The task: Give back exactly the lines from the start of the listing to the line containing "First-principles data", inclusive, and nothing beyond them.

(Records provided Opens)

Within r2SCAN+U, trigonal Sr3MnSb2O9 [P-3m1, no. 164] is found to have a volume per atom of 13.2 Å³/atom.
Within r2SCAN+U, monoclinic CsLi2UCl6 (cesium lithium uranium chloride) [C2/c, no. 15] is found to have a volume per atom of 32.0 Å³/atom.
Within DFT-r2SCAN, rhombohedral LiOsO3 (lithium osmate) [R-3c, no. 167] is found to have a volume per atom of 9.9 Å³/atom.
monoclinic C8H7BrClNO [P21/c, no. 14] was studied in r2SCAN+rVV10, where its volume per atom equals 11.2 Å³/atom.
Within DFT-r2SCAN, monoclinic CrCoSi2 (chromium cobalt silicide) [P21, no. 4] is found to have a volume per atom of 11.3 Å³/atom.
CuMoO4 [P-1] was studied in r2SCAN+U, where its volume per atom equals 12.8 Å³/atom.
Within DFT-r2SCAN, hexagonal Ca2Ir3Al intermetallic [P63/mmc, no. 194] is found to have a volume per atom of 17.7 Å³/atom.
Na4P2O7 [P212121] was studied in DFT-r2SCAN, where its volume per atom equals 12.9 Å³/atom. When it is measured, the volume is 13.09 Å³/atom (diffraction).
Within DFT-r2SCAN, tetragonal V5MoRu2 intermetallic [I4/mmm, no. 139] is found to have a volume per atom of 13.5 Å³/atom.
monoclinic NaFeP2O6F2 [P21/c, no. 14] was studied in r2SCAN+U, where its volume per atom equals 12.4 Å³/atom.
Within DFT-r2SCAN, monoclinic Y4Al2S (yttrium aluminum sulfide) [C2/m, no. 12] is found to have a volume per atom of 25.5 Å³/atom.
orthorhombic Sr2InN (strontium indium nitride) [Cmcm, no. 63] was studied in r2SCAN+rVV10, where its volume per atom equals 25.6 Å³/atom.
First-principles data

| crystal | symmetry | case | functional | remark | result | observed |
|---|---|---|---|---|---|---|
| trigonal zinc silicon nitride | P3m1, no. 156 | - | LDA | - | hole mass (harmonic mean over directions) 0.733 m_e | - |
| beta-GaAlO3 | C2/m | (100) surface, 11.8 Å film | LAK | doubtful: it includes the strain energy of another functional's geometry | surface energy 0.86 J/m² | - |
| monoclinic InGa2Al3N6 | Cm, no. 8 | neutral In-on-Ga antisite defect (site 2 of 2), 36-atom cell, chemical potentials of the pure elements | MACE-MPA-0 (machine-learned potential) | - | defect formation energy 1.30 eV | - |
| monoclinic Pt12PdAu2 | C2/m, no. 12 | - | PBE | - | energy of formation 0.01 eV per atom | - |
| rhombohedral GaAlP2(11-20) | R3m, no. 160 | thickness t = 7.8 Å | LAK | - | ionization potential 6.01 eV | - |
| rhombohedral Hg2STe | R3m, no. 160 | substitutional Bi on the Te site, 1/7 substitution | LAK | doubtful: it includes the strain energy of another functional's geometry | substitution energy 1.25 eV | - |
| θ-tantalum nitride | - | - | PBE | - | energy of formation -1.15 eV per atom | TaN (hexagonal): formation enthalpy -252.5 kJ/mol |
| tetragonal CsKH2F4 | I422, no. 97 | substitutional Ca on the K site, 1/4 substitution | BLYP | doubtful: it includes the strain energy of another functional's geometry | substitution energy 0.56 eV | - |
| orthorhombic ZrTaIr2Si2(1 0 0) | Pmn21, no. 31 | thickness t = 5.8 Å | LDA | - | work function 4.47 eV | - |
| monoclinic Sn3S2Se4 | Cm, no. 8 | 2D sheet, 1 monolayer | PBEsol | doubtful | mean electron mass 0.33 electron masses | - |
| BiSi2NbO8 | I-4m2 | (100) surface, 6.9 Å film | PBE | - | mean distance to the nearest neighbour 1.737 Å; distance between the film's outermost nuclei 5.911 Å; shortest distance between two atoms 1.613 Å | - |
| NiAs-type titanium monosulfide(10-10) | - | thickness t = 11.3 Å | PBEsol | - | work function 3.96 eV | - |
| triclinic CuZn2As2O8(0 0 1) | P-1, no. 2 | thickness t = 6.3 Å | PBEsol | - | largest spin moment on one atom 0.595 μB | - |
| trigonal Ru2PtNi(11-20) | P3m1, no. 156 | thickness t = 5.4 Å | LDA | doubtful: it includes the strain energy of another functional's geometry | surface energy 3.42 J/m² | - |
| rhombohedral PdCoOSe(11-20) | R3m, no. 160 | thickness t = 4.8 Å | LDA | - | density of states within about 0.2 eV of the Fermi level 1.152 states/eV per atom | - |
| ZnCd3S3Se | Amm2 | - | PBE+D3 | - | hole mass (harmonic mean over directions) 0.266 m_e; highest zone-centre vibration of the computed cell 298.3 cm⁻¹ | - |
Computed values

At the PBEsol level, the neutral N interstitial in CuNi3Ca2Si2 in P3m1, trigonal (32-atom supercell, elemental reference states) (remark: doubtful) shows a defect formation enthalpy ΔHf of -0.1 eV.

At the PBEsol level, a neutral Ta vacancy in GaTa6Sb in Pm-3, cubic (32-atom supercell, elemental reference states) shows a defect formation enthalpy ΔHf of 2.1 eV.

According to PBEsol, SnPbPo2 (11-20) in R-3m, rhombohedral (4.6 Å slab) has an electron affinity (EA) of 3.8 eV.

At the PBEsol level, a neutral Mo vacancy in CuMo2Ti3 in P4/mmm, tetragonal (24 atoms per supercell) shows a DOS within ~0.4 eV of EF of 1.125 states/eV per atom.

According to MGGAC, ZnAg2Ca3 (110) in P4/mmm, tetragonal (10.2 Å slab) has a work function Φ of 3.0 eV.

At the PBEsol level, Hg2ZnS3 in Cmc21 shows a formation enthalpy of -0.4 eV/atom.

At the r²SCAN level, VTa2O6 (010) in C2/m, monoclinic (7.4 Å slab) shows a calculated band gap Eg of 0.7 eV.

According to PBEsol, a film, in (10-11) orientation, of Cr6Ta7 (about 8 Å thick, with iron in place of the outermost chromium) has a magnetic moment of 0.2 Bohr magnetons per atom.

At the HSE06 level, Ni5Ir4 (110) in I4/mmm, tetragonal (5.5 Å slab) (remark: doubtful: it includes the strain energy of another functional's geometry) shows an E_surf of 2.7 J m-2.

At the HSE06 level, SrLiAgAlSe4 in C2 shows a calculated band gap Eg of 0.0 eV.

According to HSE06, FeN2 in Pnnm, orthorhombic has a DOS within ~0.2 eV of EF of 0.149 states/eV per atom.

At the PET-OMat-S (machine-learned potential) level, Fe substituting for Ni (next to 1 Ge and 11 Ni) in Ni8Ge in I4/mmm (1 in 24) shows a substitution energy of -0.2 eV.

At the AM05 level, Sc4As2PSe in P4/mmm, tetragonal (remark: doubtful: it includes the strain energy of another functional's geometry) shows an excess enthalpy over a mechanical mixture of Pm-3m Sc4As3Se and Pm-3m Sc4P3Se of 6.512 meV per atom.

At the LDA level, Au2Cu in I4/mmm shows a calculated band gap Eg of 0.0 eV.

At the SCAN+rVV10 level, CsFeI2Br in C2/m shows a magnetic moment of 0.8 Bohr magnetons per atom.

According to HSE06, Sn2Ga2Co3 in C2/m, monoclinic has a calculated band gap Eg of 0.0 eV.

(Records provided Closes)

Your solution:
Within r2SCAN+U, trigonal Sr3MnSb2O9 [P-3m1, no. 164] is found to have a volume per atom of 13.2 Å³/atom.
Within r2SCAN+U, monoclinic CsLi2UCl6 (cesium lithium uranium chloride) [C2/c, no. 15] is found to have a volume per atom of 32.0 Å³/atom.
Within DFT-r2SCAN, rhombohedral LiOsO3 (lithium osmate) [R-3c, no. 167] is found to have a volume per atom of 9.9 Å³/atom.
monoclinic C8H7BrClNO [P21/c, no. 14] was studied in r2SCAN+rVV10, where its volume per atom equals 11.2 Å³/atom.
Within DFT-r2SCAN, monoclinic CrCoSi2 (chromium cobalt silicide) [P21, no. 4] is found to have a volume per atom of 11.3 Å³/atom.
CuMoO4 [P-1] was studied in r2SCAN+U, where its volume per atom equals 12.8 Å³/atom.
Within DFT-r2SCAN, hexagonal Ca2Ir3Al intermetallic [P63/mmc, no. 194] is found to have a volume per atom of 17.7 Å³/atom.
Na4P2O7 [P212121] was studied in DFT-r2SCAN, where its volume per atom equals 12.9 Å³/atom. When it is measured, the volume is 13.09 Å³/atom (diffraction).
Within DFT-r2SCAN, tetragonal V5MoRu2 intermetallic [I4/mmm, no. 139] is found to have a volume per atom of 13.5 Å³/atom.
monoclinic NaFeP2O6F2 [P21/c, no. 14] was studied in r2SCAN+U, where its volume per atom equals 12.4 Å³/atom.
Within DFT-r2SCAN, monoclinic Y4Al2S (yttrium aluminum sulfide) [C2/m, no. 12] is found to have a volume per atom of 25.5 Å³/atom.
orthorhombic Sr2InN (strontium indium nitride) [Cmcm, no. 63] was studied in r2SCAN+rVV10, where its volume per atom equals 25.6 Å³/atom.
First-principles data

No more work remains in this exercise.